And with terrorism concerns on everyone's radar, what is the city is doing to protect you tonight?
Unfortunately in the past year, we've seen attacks where terrorists have driven along sidewalks to target victims such as the attacks in Nice, France and London, England.
Tuesday night, up to 100,000 people are expected at the West Palm Beach Independence Day celebration.
Around 4 p.m., the city put up dump trucks to block the sidewalk and road entrances to the festival. It's the same method cities like New York and Boston have used to maintain a safe barrier.
"It's important no matter what city you're in or how long you've been putting your 4th of July event," said Mary Pinak, the community events coordinator for the city of West Palm Beach.
WPB Police wouldn't share details on their efforts but droves of police officers could be seen throughout the Flagler District on Tuesday evening.
"Our west palm beach police and fire rescue will be out in full compliment. They definitely have a plan in place and we won't reveal what that is for obvious reasons," said Pinak.
A bucket truck, provided by the city, is in place along Flagler to give police and security forces a bird's eye view of the crowds.
"From what I've seen of the fire department and police, they're pretty effective," said Mark Singer, a Palm Beach resident who has been attending Fourth on Flagler for years. "We've never had any problems."
Sidelle Illion is visiting the area from New York City. She said she knows the reality of heightened security that we live in today.
"We've been around for several decades. It's never been like this," she said. "You just don't know when things are going to happen. You have to be prepared."

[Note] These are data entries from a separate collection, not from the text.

DFT results

Within DFT-HSE06, a substitutional N impurity at the O site (NO) in hafnium dioxide (HfO2) in Pca2_1 (substitutional site 4a, first coordination shell 3 × Hf and 1 × O, average site-to-neighbour distance 2.21 Å) is found to have a dNN(N–O) at q = +2 of 1.39 Å, a nitrogen displacement from the lattice site in the +2 charge state of 0.99 Å, a dNN(N–O) at q = +1 of 1.52 Å, a nitrogen displacement from the lattice site in the +1 charge state of 0.36 Å, a dNN(N–Hf) at q = 0 of 2.10 Å and a nitrogen displacement from the lattice site in the 0 charge state of 0.02 Å.
A substitutional N impurity at the O site (NO) in hexagonal lanthanum(III) oxide (substitutional site 1a, first coordination shell 6 × La and 6 × O, average site-to-neighbour distance 2.94 Å) was studied in DFT-r2SCAN (remark: this charge state isn't settled), where its dNN(N–O) at q = +3 equals 1.27 Å, its nitrogen displacement from the lattice site in the +3 charge state equals 0.27 Å, its dNN(N–O) at q = +2 equals 1.38 Å and its nitrogen displacement from the lattice site in the +2 charge state equals 0.15 Å.
A N interstitial (N_i) in cubic cerium(IV) oxide was studied in DD-RSH-CAM, where its dNN(N–O) at q = +3 equals 1.24 Å, its dNN(N–O) at q = +2 equals 1.34 Å, its dNN(N–O) at q = +1 equals 1.42 Å, its dNN(N–O) at q = -1 equals 1.39 Å and its dNN(N–O) at q = -3 equals 2.53 Å.
A N interstitial (N_i) in alpha-aluminium oxide in R-3c was studied in DFT-r2SCAN, where its dNN(N–O) at q = +3 equals 1.44 Å and its dNN(N–O) at q = +1 equals 1.27 Å.
A substitutional N impurity at the O site (NO) in anatase titania was studied in DFT-HSE06, where its dNN(N–O) at q = +5 equals 1.24 Å, its nitrogen displacement from the lattice site in the +5 charge state equals 1.20 Å, its dNN(N–O) at q = +4 equals 1.33 Å, its nitrogen displacement from the lattice site in the +4 charge state equals 1.18 Å, its dNN(N–Ti) at q = -1 equals 1.87 Å and its nitrogen displacement from the lattice site in the -1 charge state equals 0.01 Å.
A substitutional N impurity at the O site (NO) in monoclinic zirconium oxide (Wyckoff 4e, neighbour shell 3 × Zr + 1 × O, d_avg = 2.21 Å) was studied in DD-RSH-CAM, where its dNN(N–O) at q = +2 equals 1.36 Å, its nitrogen displacement from the lattice site in the +2 charge state equals 0.73 Å, its dNN(N–O) at q = +1 equals 1.46 Å, its nitrogen displacement from the lattice site in the +1 charge state equals 0.56 Å, its dNN(N–Zr) at q = 0 equals 2.12 Å and its nitrogen displacement from the lattice site in the 0 charge state equals 0.05 Å.
Within DFT-r2SCAN, a N interstitial (N_i) in indium gallium zinc oxide (ZnInGaO4) in R3m is found to have a dNN(N–O) at q = +3 of 1.25 Å, a dNN(N–O) at q = +2 of 1.35 Å, a dNN(N–O) at q = +1 of 1.28 Å and a dNN(N–O) at q = 0 of 1.34 Å.
A substitutional N impurity at the O site (NO) in tetragonal barium titanium oxide in P4mm (substitutional on Wyckoff letter c (multiplicity 2), titanium coordination number 2, mean neighbour distance 1.99 Å) was studied in DFT-HSE06 (remark: the perfect host is probably unstable at 0 K), where its dNN(N–O) at q = +5 equals 1.22 Å, its nitrogen displacement from the lattice site in the +5 charge state equals 1.06 Å, its dNN(N–O) at q = +4 equals 1.29 Å, its nitrogen displacement from the lattice site in the +4 charge state equals 1.64 Å, its dNN(N–O) at q = +3 equals 1.41 Å and its nitrogen displacement from the lattice site in the +3 charge state equals 1.46 Å.
A N interstitial (N_i) in rhombohedral yttrium oxyfluoride was studied in DD-RSH-CAM, where its dNN(N–O) at q = +3 equals 1.23 Å, its dNN(N–O) at q = +2 equals 1.33 Å, its dNN(N–O) at q = +1 equals 1.44 Å and its dNN(N–O) at q = -1 equals 1.46 Å.
Within DFT-r2SCAN, a N interstitial (N_i) in B-tantalum(V) oxide (remark: this charge state isn't settled) is found to have a dNN(N–O) at q = +3 of 1.26 Å, a dNN(N–O) at q = -1 of 1.46 Å and a dNN(N–Ta) at q = -3 of 2.11 Å.
Within DFT-HSE06, a N interstitial (N_i) in rutile germanium oxide in P4_2/mnm is found to have a dNN(N–O) at q = +1 of 1.19 Å, a dNN(N–O) at q = 0 of 1.28 Å and a dNN(N–O) at q = -1 of 1.38 Å.
Within DD-RSH-CAM, a N interstitial (N_i) in HZO (HfZrO4) in P2_1 (atomically ordered alloy) is found to have a dNN(N–O) at q = +3 of 1.38 Å, a dNN(N–O) at q = +1 of 1.38 Å, a dNN(N–O) at q = 0 of 1.34 Å, a dNN(N–O) at q = -1 of 1.44 Å and a dNN(N–Zr) at q = -3 of 2.05 Å.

Illion works in Manhattan near Trump Tower. During high profile events, she's seen high security measures throughout the city.
"The whole building was surrounded by dump trucks filled with sand. I saw the trucks out during New Year's, too," she said. "That would be great to see that here. I was wondering what security will be like, it's such a wide open space."
The Belforts are bringing the kids to their first big celebration.
"This is an area where you have families," said Rudy Belfort.
And while the festivities are underway, Belfort told me they'll be on high alert nonetheless.
"It's a difficult time," he said. "We don't really do crowds like that but so far we like what we're seeing. And we have to feel somewhat safe to be here."
Large backpacks, coolers or personal fireworks are not allowed at Fourth on Flagler.
There is food, live music and games for the kids, along with a veterans ceremony happening at 8:45 p.m. An unveiling of a 5-story long American flag will be followed by the fireworks show at 9 p.m.